There was not the bond of human brotherhood or that
of a common tongue. On neither side was the murder
of the other race a crime. Never was there a more
inauspicious baptism of a nation.
Anglo-Norman and Celt, feudalist and
tribesman, alike were Catholics. A common religion
might have been a bond, a common clergy might have
been a mediating power. But race and language
prevailed over religion. The Churches, though
outwardly of the same faith, remained inwardly separate,
and not only separate but hostile to each other, the
clergy on both sides sharing the spirit and the atrocities
of race enmity and frontier war. The Church of
the tribes was still very rough and irregular.
The Norman on his part was devout. He was a founder
of monasteries, thereby discharging his conscience
of a load not seldom heavy. Whatever of religious
life and activity there was in the Pale seems to have
been monastic.
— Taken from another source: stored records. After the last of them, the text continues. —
Simulation summary

With DFT (PBEsol), we obtain for MgAl2GeN4 in I-4 (remark: without LO-TO splitting) a maximum zone-center phonon frequency (no LO-TO splitting) of 709 cm-1. Calculations on matlockite-type BaFBr in P4/nmm with DFT (PBEsol) (remark: without LO-TO splitting) yield a maximum zone-center phonon frequency (no LO-TO splitting) of 262 cm-1. With DFT (PBEsol), we obtain for VNbCS in R3m (remark: without LO-TO splitting) a maximum zone-center phonon frequency (no LO-TO splitting) of 676 cm-1. With DFT (PBEsol), we obtain for rocksalt zirconium(III) nitride in Fm-3m ((001)-plane biaxial strain: -1.5%) (remark: without LO-TO splitting) a maximum zone-center phonon frequency (no LO-TO splitting) of 544 cm-1. Calculations on InAl2P2As in I-4m2 ((001)-plane biaxial strain: -1.5%) with DFT (PBEsol) (remark: without LO-TO splitting) yield a maximum zone-center phonon frequency (no LO-TO splitting) of 430 cm-1. With DFT (PBEsol), we obtain for Heusler ZrNi2Ga (remark: without LO-TO splitting) a maximum zone-center phonon frequency (no LO-TO splitting) of 225 cm-1. With DFT (PBEsol), we obtain for marcasite-type RuAs2 in Pnnm (remark: without LO-TO splitting) a maximum zone-center phonon frequency (no LO-TO splitting) of 306 cm-1. Experimentally, LiCoO2 (R-3m) has a highest zone-centre phonon of 595 cm⁻¹ (rhombohedral layered, Raman spectroscopy). With DFT (PBEsol), we obtain for layered LiCoO2 in R-3m (remark: without LO-TO splitting) a maximum zone-center phonon frequency (no LO-TO splitting) of 586 cm-1. With PET-OMAD-S (machine-learned potential), we obtain for NaCl-type tin monoarsenide (remark: without LO-TO splitting) a maximum zone-center phonon frequency (no LO-TO splitting) of 95 cm-1. With DFT (PBEsol), we obtain for TiC2 in P6/mmm (on the lattice of TiB2) (remark: without LO-TO splitting) a maximum zone-center phonon frequency (no LO-TO splitting) of 475 cm-1. With DFT (PBEsol), we obtain for antifluorite Li2Te in Fm-3m (remark: without LO-TO splitting) a maximum zone-center phonon frequency (no LO-TO splitting) of 308 cm-1. Calculations on CoTe in P63/mmc with DFT (PBEsol) (remark: without LO-TO splitting) yield a maximum zone-center phonon frequency (no LO-TO splitting) of 244 cm-1. With DFT (PBEsol), we obtain for TiAl2Ru3 in P4/mmm (remark: without LO-TO splitting) a maximum zone-center phonon frequency (no LO-TO splitting) of 344 cm-1. With PET-MAD-S 1.6 (machine-learned potential), we obtain for RuWN in P4/nmm (remark: without LO-TO splitting) a maximum zone-center phonon frequency (no LO-TO splitting) of 684 cm-1. With PET-OMAD-S (machine-learned potential), we obtain for LaIn3 in Pm-3m (remark: without LO-TO splitting) a maximum zone-center phonon frequency (no LO-TO splitting) of 138 cm-1. Calculations on B2 ruthenium monoaluminide in Pm-3m ((001)-plane biaxial strain: +2.4%) with SevenNet-0 (machine-learned potential) (remark: without LO-TO splitting) yield a maximum zone-center phonon frequency (no LO-TO splitting) of 169 cm-1. With AM05, we obtain for hcp elemental thallium (remark: without LO-TO splitting) a maximum zone-center phonon frequency (no LO-TO splitting) of 86 cm-1. As measured, SrMoO4 (I41/a) has a highest zone-centre phonon of 887 cm⁻¹ (powder, Raman). With DFT (PBEsol), we obtain for scheelite-type strontium molybdate(VI) (remark: without LO-TO splitting) a maximum zone-center phonon frequency (no LO-TO splitting) of 881 cm-1. With PET-OMat-S (machine-learned potential), we obtain for YP6 in Pm-3m (remark: without LO-TO splitting) a maximum zone-center phonon frequency (no LO-TO splitting) of 543 cm-1. Calculations on AlB2-type tantalum diboride in P6/mmm with DFT (PBE) (remark: without LO-TO splitting) yield a maximum zone-center phonon frequency (no LO-TO splitting) of 791 cm-1. Calculations on B2 HfRu in Pm-3m with DFT (PBEsol) (remark: without LO-TO splitting) yield a maximum zone-center phonon frequency (no LO-TO splitting) of 171 cm-1. Calculations on BAlP2 in P-4m2 with DFT (PBEsol) (remark: without LO-TO splitting) yield a maximum zone-center phonon frequency (no LO-TO splitting) of 666 cm-1. Calculations on NaSn in P4/mmm with DFT (PBEsol) (remark: without LO-TO splitting) yield a maximum zone-center phonon frequency (no LO-TO splitting) of 180 cm-1. Calculations on fluorite-type lanthanum dihydride in Fm-3m ((001)-plane biaxial strain: -0.5%) with DFT (PBE) (remark: without LO-TO splitting) yield a maximum zone-center phonon frequency (no LO-TO splitting) of 942 cm-1.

ZrV2Al4 in I4/mmm, no. 139; DFT-r2SCAN; bare intraband plasma frequency ħω_p 1.97 eV; minimum unscreened plasma energy over polarizations 1.56 eV; lowest plasmon energy ħω_pl 16.90 eV; solar absorptance of an opaque sample 47 %; visible light transmittance of a 10 nm film 19 %; spectral width of the hyperbolic regime 0.00 eV
SrPt5P2 in Immm, no. 71; DFT-r2SCAN; bare intraband plasma frequency ħω_p 3.20 eV; minimum unscreened plasma energy over polarizations 2.86 eV; lowest plasmon energy ħω_pl 16.30 eV; solar absorptance of an opaque sample 47 %; visible light transmittance of a 10 nm film 33 %; spectral width of the hyperbolic regime 0.00 eV
FrPbSn in P4/nmm, no. 129; DFT-r2SCAN; bare intraband plasma frequency ħω_p 3.60 eV; minimum unscreened plasma energy over polarizations 0.41 eV; lowest plasmon energy ħω_pl 7.89 eV; solar absorptance of an opaque sample 55 %; visible light transmittance of a 10 nm film 42 %; spectral width of the hyperbolic regime 0.77 eV
AgAu6Zn2 in P-62m, no. 189; DFT-r2SCAN; bare intraband plasma frequency ħω_p 6.92 eV; minimum unscreened plasma energy over polarizations 6.79 eV; Q_LSP (−ε′/ε″) at 633 nm 1.5; solar absorptance of an opaque sample 21 %; visible light transmittance of a 10 nm film 38 %; spectral width of the hyperbolic regime 0.00 eV
ReOs3 in P6_3/mmc, no. 194; DFT-r2SCAN; bare intraband plasma frequency ħω_p 5.84 eV; minimum unscreened plasma energy over polarizations 4.55 eV; solar absorptance of an opaque sample 38 %; visible light transmittance of a 10 nm film 23 %; spectral width of the hyperbolic regime 0.00 eV; average interband dielectric loss factor ε″ over the 800–2500 nm band 43
PdAgGa4 in Fddd, no. 70; DFT-r2SCAN; bare intraband plasma frequency ħω_p 7.15 eV; minimum unscreened plasma energy over polarizations 6.70 eV; lowest plasmon energy ħω_pl 13.88 eV; Q_LSP (−ε′/ε″) at 633 nm 0.29; solar absorptance of an opaque sample 29 %; visible light transmittance of a 10 nm film 15 %
Ti6Co2Pt in Immm, no. 71; DFT-r2SCAN; bare intraband plasma frequency ħω_p 1.72 eV; minimum unscreened plasma energy over polarizations 1.26 eV; lowest plasmon energy ħω_pl 14.64 eV; solar absorptance of an opaque sample 41 %; visible light transmittance of a 10 nm film 17 %; spectral width of the hyperbolic regime 0.00 eV
CsCl-type TiCu; DFT-r2SCAN; bare intraband plasma frequency ħω_p 4.23 eV; lowest plasmon energy ħω_pl 7.08 eV; solar absorptance of an opaque sample 44 %; visible light transmittance of a 10 nm film 31 %; average interband dielectric loss factor ε″ over the 800–2500 nm band 33
Co3InGe2 in P6/mmm; DFT-r2SCAN; bare intraband plasma frequency ħω_p 2.99 eV; lowest plasmon energy ħω_pl 15.97 eV; solar absorptance of an opaque sample 46 %; visible light transmittance of a 10 nm film 30 %; average interband dielectric loss factor ε″ over the 800–2500 nm band 39
La2PtSn4 in Amm2; DFT-r2SCAN; bare intraband plasma frequency ħω_p 3.62 eV; minimum unscreened plasma energy over polarizations 2.80 eV; lowest plasmon energy ħω_pl 12.79 eV; solar absorptance of an opaque sample 47 %; visible light transmittance of a 10 nm film 24 %; spectral width of the hyperbolic regime 0.00 eV
EuAg2 in Imma, no. 74; DFT-r2SCAN; bare intraband plasma frequency ħω_p 3.98 eV; minimum unscreened plasma energy over polarizations 3.65 eV; lowest plasmon energy ħω_pl 8.33 eV; Q_LSP (−ε′/ε″) at 633 nm 0.64; solar absorptance of an opaque sample 36 %; visible light transmittance of a 10 nm film 35 %
Pd4Bi3 in I4/mmm, no. 139; DFT-r2SCAN; bare intraband plasma frequency ħω_p 5.34 eV; minimum unscreened plasma energy over polarizations 4.68 eV; lowest plasmon energy ħω_pl 10.37 eV; Q_LSP (−ε′/ε″) at 633 nm 0.58; solar absorptance of an opaque sample 33 %; visible light transmittance of a 10 nm film 26 %
PdPt6Cu in Fm-3m, no. 225; DFT-r2SCAN; bare intraband plasma frequency ħω_p 6.96 eV; Q_LSP (−ε′/ε″) at 633 nm 1.0; solar absorptance of an opaque sample 21 %; visible light transmittance of a 10 nm film 19 %; average interband dielectric loss factor ε″ over the 800–2500 nm band 54
Hf4CoP in P4/mcc, no. 124; DFT-r2SCAN; bare intraband plasma frequency ħω_p 2.84 eV; minimum unscreened plasma energy over polarizations 2.23 eV; lowest plasmon energy ħω_pl 19.08 eV; Q_LSP (−ε′/ε″) at 633 nm 0.02; solar absorptance of an opaque sample 42 %; visible light transmittance of a 10 nm film 27 %
Ba2MgAu3In4 in P-4m2; DFT-r2SCAN; bare intraband plasma frequency ħω_p 4.56 eV; minimum unscreened plasma energy over polarizations 3.89 eV; lowest plasmon energy ħω_pl 10.18 eV; Q_LSP (−ε′/ε″) at 633 nm 0.53; solar absorptance of an opaque sample 38 %; visible light transmittance of a 10 nm film 36 %
Sr6IrAu in C2/m, no. 12; r2SCAN+rVV10; bare intraband plasma frequency ħω_p 2.55 eV; minimum unscreened plasma energy over polarizations 2.42 eV; lowest plasmon energy ħω_pl 4.83 eV; width of the transparency window above the plasmon 0.00 eV; Q_LSP (−ε′/ε″) at 633 nm 0.59; solar absorptance of an opaque sample 43 %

Our glimpses of the secular clergy
show that they were secular indeed. Among them
not neglect of duty only but criminality appears to
have been rife.
In the little commercial towns of
Danish foundation on the coast which had been taken
over by the Norman, life was probably rather more civilized;
but they were too diminutive to exert any influence
beyond their gates. Galway in time became the
port of an active trade with Spain which is supposed
to have left a Spanish trace on its architecture and
a Spanish strain in the blood of its people.